Chas Champagne, the owner Matrix Shad lures, grew up on the water in Eden Isles. As a youngster, his parents would not allow him to venture outside of the canal system of Eden Isles in his small boat.
But he fished day and night, and soon became an expert in the area.
“When I was young, the fishing was so good I could go out at night around the lights in the canals and easily catch 15 trout and five bass pretty much anytime I wanted,” Champagne said. “The fishing is still very good in the canal system, especially in the fall when the white shrimp come in.”
But there’s a lot of great options during the dog days of the year.
“During the summer months, the best night fishing is around all the lighted piers on Carr Drive, Old Rat’s Nest Road (now Lakeview Drive), Treasure Isle, Rigolets Estates and Highway 90,” Champagne said. “If there are any trout in the area, you will definitely find them under the lights at night.”

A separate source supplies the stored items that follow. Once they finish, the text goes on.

Relaxed surfaces of CoAg3 (P4/nmm)

Miller indices refer to the conventional cell with roughly a = 2.9 Å, c = 91.3 Å. A slab's termination, or an adsorbate's site, needn't be the most stable one. Unless it was free, the lattice is the bulk crystal's, which may come from another functional.

A (001) slab (72 Ag and 24 Co atoms, net moment 46.1 μB), relaxed in r2SCAN:
96
Lattice="2.8684 0 0 0 5.7367 0 0 0 103.8117" pbc="T T F"
Ag 2.143 2.179 7.168
Ag 2.143 5.048 7.168
Ag 0.709 0.745 9.214
Ag 0.709 3.613 9.214
Ag 2.143 2.179 11.304
Ag 2.143 5.047 11.304
Ag 0.709 0.744 13.396
Ag 0.709 3.612 13.396
Ag 2.143 2.177 15.485
Ag 2.143 5.045 15.485
Ag 0.709 0.742 17.574
Ag 0.709 3.61 17.574
Ag 2.143 2.175 19.662
Ag 2.143 5.043 19.662
Ag 0.709 0.739 21.749
Ag 0.709 3.607 21.749
Ag 2.143 2.171 23.838
Ag 2.143 5.04 23.838
Ag 0.709 0.735 25.929
Ag 0.709 3.603 25.929
Ag 2.143 2.167 28.016
Ag 2.143 5.036 28.016
Ag 0.709 0.731 30.106
Ag 0.709 3.599 30.106
Ag 2.143 2.163 32.193
Ag 2.143 5.031 32.193
Ag 0.709 0.726 34.282
Ag 0.709 3.594 34.282
Ag 2.143 2.157 36.369
Ag 2.143 5.026 36.369
Ag 0.709 0.72 38.458
Ag 0.709 3.589 38.458
Ag 2.143 2.152 40.545
Ag 2.143 5.02 40.546
Ag 0.709 0.715 42.622
Ag 0.709 3.583 42.623
Co 2.143 2.147 44.463
Co 2.143 5.017 44.463
Co 0.709 0.713 45.706
Co 0.709 3.581 45.705
Co 2.143 2.147 47.127
Co 2.143 5.014 47.127
Co 0.709 0.712 48.474
Co 0.709 3.58 48.474
Co 2.143 2.145 49.834
Co 2.143 5.013 49.834
Co 0.709 0.71 51.196
Co 0.709 3.578 51.196
Co 2.143 2.144 52.551
Co 2.143 5.012 52.551
Co 0.709 0.709 53.913
Co 0.709 3.577 53.913
Co 2.143 2.142 55.273
Co 2.143 5.011 55.273
Co 0.709 0.707 56.62
Co 0.709 3.576 56.62
Co 2.143 2.141 58.041
Co 2.143 5.009 58.042
Co 0.709 0.707 59.284
Co 0.709 3.574 59.284
Ag 2.143 2.139 61.125
Ag 2.143 5.007 61.124
Ag 0.709 0.702 63.202
Ag 0.709 3.571 63.201
Ag 2.143 2.133 65.289
Ag 2.143 5.002 65.289
Ag 0.709 0.697 67.378
Ag 0.709 3.565 67.378
Ag 2.143 2.128 69.465
Ag 2.143 4.996 69.465
Ag 0.709 0.691 71.554
Ag 0.709 3.56 71.554
Ag 2.143 2.123 73.641
Ag 2.143 4.991 73.641
Ag 0.709 0.687 75.731
Ag 0.709 3.555 75.731
Ag 2.143 2.119 77.818
Ag 2.143 4.987 77.818
Ag 0.709 0.683 79.909
Ag 0.709 3.551 79.909
Ag 2.143 2.115 81.998
Ag 2.143 4.983 81.998
Ag 0.709 0.679 84.085
Ag 0.709 3.548 84.085
Ag 2.143 2.112 86.173
Ag 2.143 4.98 86.173
Ag 0.709 0.677 88.262
Ag 0.709 3.545 88.262
Ag 2.143 2.11 90.351
Ag 2.143 4.978 90.351
Ag 0.709 0.675 92.443
Ag 0.709 3.544 92.443
Ag 2.143 2.109 94.533
Ag 2.143 4.977 94.533
Ag 0.709 0.674 96.579
Ag 0.709 3.543 96.579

Champagne said one of the major advantages of using a boat to night fish is that you can select the best area to fish based on wind direction, tides and water clarity. He said you can move around in that general area, from pier to pier, until you locate a good bite.
By the end of the night, you will have a nice box of fish, he said.

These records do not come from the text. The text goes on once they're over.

Relaxed structures: MnZn4S5

Shear strain was applied to MnZn4S5 between [0001] and [1-100]. The strain is the decrease of the right angle between them, in hundredths of a radian. Only the atoms relaxed in the strained cells.

MnZn4S5 (P3m1), spin-polarized, relaxed in PBE (GPAW):
{"group": "P3m1", "cell": {"a": 3.867, "c": 31.75}, "sites": [["Mn", "1a", 0, 0, 0.0009], ["Mn", "1a", 0, 0, 0.7975], ["S", "1a", 0, 0, 0.1279], ["S", "1a", 0, 0, 0.3258], ["S", "1a", 0, 0, 0.5236], ["S", "1a", 0, 0, 0.7217], ["S", "1a", 0, 0, 0.925], ["S", "1c", "2/3", "1/3", 0.0292], ["S", "1c", "2/3", "1/3", 0.2269], ["S", "1c", "2/3", "1/3", 0.4247], ["S", "1c", "2/3", "1/3", 0.6224], ["S", "1c", "2/3", "1/3", 0.8259], ["Zn", "1a", 0, 0, 0.2022], ["Zn", "1a", 0, 0, 0.4001], ["Zn", "1a", 0, 0, 0.5979], ["Zn", "1c", "2/3", "1/3", 0.1034], ["Zn", "1c", "2/3", "1/3", 0.3011], ["Zn", "1c", "2/3", "1/3", 0.499], ["Zn", "1c", "2/3", "1/3", 0.6967], ["Zn", "1c", "2/3", "1/3", 0.9001]]}

MnZn4S5 (P3m1), +1.5% shear strain between [0001] and [1-100], spin-polarized, relaxed in PBE (GPAW):
{"group": "Cm", "cell": {"a": 6.697, "b": 3.867, "c": 31.75, "beta": 90.86}, "sites": [["Mn", "2a", 0.4974, 0.5, 0.0009], ["Mn", "2a", 0.4988, 0.5, 0.7975], ["S", "2a", 0.0004, 0, 0.3258], ["S", "2a", 0.0011, 0, 0.5236], ["S", "2a", 0.0013, 0, 0.925], ["S", "2a", 0.003, 0, 0.7217], ["S", "2a", 0.3324, 0, 0.0292], ["S", "2a", 0.3334, 0, 0.2269], ["S", "2a", 0.3338, 0, 0.8259], ["S", "2a", 0.3341, 0, 0.4247], ["S", "2a", 0.3351, 0, 0.6225], ["S", "2a", 0.4991, 0.5, 0.1279], ["Zn", "2a", 0.0004, 0, 0.5979], ["Zn", "2a", 0.3311, 0, 0.1034], ["Zn", "2a", 0.3325, 0, 0.3012], ["Zn", "2a", 0.3331, 0, 0.499], ["Zn", "2a", 0.3332, 0, 0.9001], ["Zn", "2a", 0.335, 0, 0.6967], ["Zn", "2a", 0.4987, 0.5, 0.2022], ["Zn", "2a", 0.4995, 0.5, 0.4001]]}

MnZn4S5 (P3m1), +3% shear strain between [0001] and [1-100], spin-polarized, relaxed in PBE (GPAW):
{"group": "Cm", "cell": {"a": 6.698, "b": 3.867, "c": 31.753, "beta": 91.72}, "sites": [["Mn", "2a", 0.4931, 0.5, 0.0008], ["Mn", "2a", 0.4989, 0.5, 0.7975], ["S", "2a", 0.0019, 0, 0.925], ["S", "2a", 0.0037, 0, 0.5236], ["S", "2a", 0.008, 0, 0.7218], ["S", "2a", 0.3297, 0, 0.0292], ["S", "2a", 0.3315, 0, 0.2269], ["S", "2a", 0.3354, 0, 0.4247], ["S", "2a", 0.3354, 0, 0.8259], ["S", "2a", 0.3393, 0, 0.6225], ["S", "2a", 0.4956, 0.5, 0.1279], ["S", "2a", 0.4999, 0.5, 0.3258], ["Zn", "2a", 0.0032, 0, 0.5979], ["Zn", "2a", 0.3263, 0, 0.1034], ["Zn", "2a", 0.3306, 0, 0.3011], ["Zn", "2a", 0.3326, 0, 0.9001], ["Zn", "2a", 0.3345, 0, 0.499], ["Zn", "2a", 0.3388, 0, 0.6967], ["Zn", "2a", 0.4954, 0.5, 0.2022], ["Zn", "2a", 0.4994, 0.5, 0.4001]]}

MnZn4S5 (P3m1), +4.5% shear strain between [0001] and [1-100], spin-polarized, relaxed in PBE (GPAW):
{"group": "Cm", "cell": {"a": 6.699, "b": 3.867, "c": 31.757, "beta": 92.58}, "sites": [["Mn", "2a", 0.4907, 0.5, 0.0008], ["Mn", "2a", 0.4981, 0.5, 0.7975], ["S", "2a", 0.0029, 0, 0.925], ["S", "2a", 0.0048, 0, 0.5236], ["S", "2a", 0.0109, 0, 0.7218], ["S", "2a", 0.3289, 0, 0.0292], ["S", "2a", 0.3314, 0, 0.2268], ["S", "2a", 0.3363, 0, 0.8259], ["S", "2a", 0.3364, 0, 0.4247], ["S", "2a", 0.3414, 0, 0.6225], ["S", "2a", 0.4943, 0.5, 0.1279], ["S", "2a", 0.4999, 0.5, 0.3258], ["Zn", "2a", 0.0039, 0, 0.5979], ["Zn", "2a", 0.3237, 0, 0.1034], ["Zn", "2a", 0.3295, 0, 0.3011], ["Zn", "2a", 0.3323, 0, 0.9001], ["Zn", "2a", 0.3343, 0, 0.499], ["Zn", "2a", 0.3406, 0, 0.6968], ["Zn", "2a", 0.494, 0.5, 0.2022], ["Zn", "2a", 0.4989, 0.5, 0.4]]}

Champagne mentioned that anglers fishing lighted piers should be courteous to pier owners and simply choose other piers when the owners are fishing. The waters are open to anyone to fish, but the lights and piers are private property, so be respectful.
What to use
When asked about baits, tackle and techniques, Champagne said there is a simple rule.
“For night fishing under lights, you really want to downsize your baits,” he said. “Most of the time the trout will be on top of the water, so you want to use a 1/8- or 1/16-ounce jighead and small soft-plastic baits.
“I simply bite about an inch off the front of a Matrix Shad and thread it on the jighead.”
Champagne also divulged one of his closely guarded secrets.
“If you see glass minnows under the lights and want a rig that imitates them almost exactly, use a split-tail Bass Assassin or a Zoom Fluke and attach it to a hitch-hiker rig, which is a trailer rig that has a cork screw that you screw into the head of the lure,” he explained. “You then attach it to a small kahle hook. This rig allows the lure to swim freely, and this presentation is deadly — it is real finesse fishing.”
Champagne also said VuDu and DOA shrimp work well under lights when shrimp are in the area.
Champagne recommended light spinning rods and reels with 6- to 10-pound-test line to help toss the light baits farther.
He said the best presentation is normally a steady retrieve with a twitch or a stop-and-go retrieve. He mentioned that he has not found cork fishing to be very productive under lights.
Champagne also recommended changing to a 1/4- or 3/8-ounce jighead to work the bottom if you are not seeing activity on the surface.
According to Champagne, the best conditions for night fishing are calm waters and a falling tide.
“I am not sure why,” he said, “but night fishing under lights is always better when it is calm.”